Keith Baker's research focuses on intellectual history and the history of political culture. His work on the marquis de Condorcet offered a major reinterpretation of the philosopher of progress and social science who was one of the great figures of the French Enlightenment and Revolution.
He has been at Stanford since 1988, and is one of the world's foremost historians of eighteenth-century France. His research on the cultural and political origins of the French Revolution has made important contributions to the development of a new understanding of that event and of its significance for the creation of modern politics.
Baker received his B.A. and M.A. from Cambridge University and his Ph.D. from University College, London, and the Institute for Historical Research, London. He served for almost a decade as co-editor of the Journal of Modern History, the leading English-language quarterly for research in modern European history.

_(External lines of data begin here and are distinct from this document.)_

Calculated properties

PET-MAD-S 1.6 (machine-learned potential) run on HfTaSSe₃, nanosheet, -0.8% biaxial strain in its plane finished: energy relative to the unstrained cell = 1.406 meV/atom, mean in-plane stress, positive in tension = -0.754 N/m
optB88-vdW run on trigonal ordered InAs₀.₅Sb₀.₅ (space group No. 156), at 3 GPa finished: lowest optical phonon at the zone centre (negative if imaginary) = 21.05 cm⁻¹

First-principles data

Compound	Symmetry	System	Theory	Remark	Formation energy [eV per atom]	observed
Sn₂GeTe₃	P3̄m1, No. 164	-	DFT-PBEsol	-	-0.2	-
NaMnPbO₄	Cmcm, No. 63	-	PBE+U	-	-1.6	-
SrCaSb₄O₁₂	P3̄1m, No. 162	-	DFT (r2SCAN)	doubtful: it includes the strain energy of another functional's geometry	-2.1	-
GaAl₂BBi₄	P3m1, No. 156	-	DFT-PBE	-	0.3	-
Pd₃Ru₃GeSi₂	P6̄, No. 174	-	DFT-PBE	-	-0.3	-
Cs3RbLi2In2Br12	R3m	-	DFT-PBEsol	-	-1.5	-
LiPd	P6̄m2, No. 187	-	revTPSS	-	-0.3	-
Sr₂GdAs₂P₄	P2₁/c, No. 14	-	PBE+U	-	-0.7	-
CaZrCo₄Si₄	C2/m, No. 12	-	DFT (LDA)	doubtful: it includes the strain energy of another functional's geometry	-0.7	-
tetragonal perovskite CaMnO₃	-	-	DFT-PBE	doubtful: it includes the strain energy of another functional's geometry	-2.3	CaMnO3 (Pnma): formation enthalpy -1238 kJ/mol (powder)
WHfSSe₃	P3m1, No. 156	-	DFT (r2SCAN)	doubtful: it includes the strain energy of another functional's geometry	-1.0	-
NiAs₃O₉	Cc, No. 9	-	PBE+U	-	-1.4	-
Sn4S3Se5	Cm	Cm order with 46% unlike pairs	DFT (LDA)	doubtful: it includes the strain energy of another functional's geometry	-0.4	-
MgZnW₂O₈	P2, No. 3	-	DFT-PBE	-	-2.2	-
In₂PAs	R3m, No. 160	-	PET-OMAD-S (machine-learned potential)	-	-0.2	-
Sr₃Hf₂TiO₉	P4/mmm, No. 123	-	SCAN	doubtful: it includes the strain energy of another functional's geometry	-3.7	-
HfTa₄C₅	Immm, No. 71	-	DFT-PBE	-	-0.7	-
HfSnO₄	R3̄m, No. 166	-	DFT-PBEsol	-	-2.5	-
BaFe₂HfO₆	R3, No. 146	-	DFT (r2SCAN)	doubtful: it includes the strain energy of another functional's geometry	-2.6	-
Na₂TaNbO₆	P4/m, No. 83	-	DFT-PBE	-	-2.6	-
InB₂N₂P	P3m1, No. 156	-	r²SCAN+D3(BJ)	-	-0.5	-
ZnReN₂	P6₃/mmc, No. 194	-	DFT (r2SCAN)	-	0.1	-
In3O4	Fd-3m	-	DFT-PBE	-	-1.4	-
BaPb₃Al₂Bi₂O₁₂	I4mm, No. 107	-	DFT-PBEsol	-	-1.6	-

During his tenure as the Director of the Stanford Humanities Center from 1995 to 2000, Baker introduced the research workshops, now an integral part of the programming at the Center, and he orchestrated the move to its current location. He served as Cognizant Dean for the Humanities in the School of Humanities and Social Sciences from 2000 to 2003 and has directed the France-Stanford Center for Interdisciplinary Studies since 2002. Baker has held a Guggenheim Fellowship, has been named Chevalier dans l'Ordre des Palmes Academiques, and is an elected member of the American Academy of Arts and Sciences and of the American Philosophical Society. He has also served as President of the International Society for Eighteenth-Century Studies. Along with Dan Edelstein, he has recently received a Humanities Research Network grant for a project on the Digital Encyclopédie.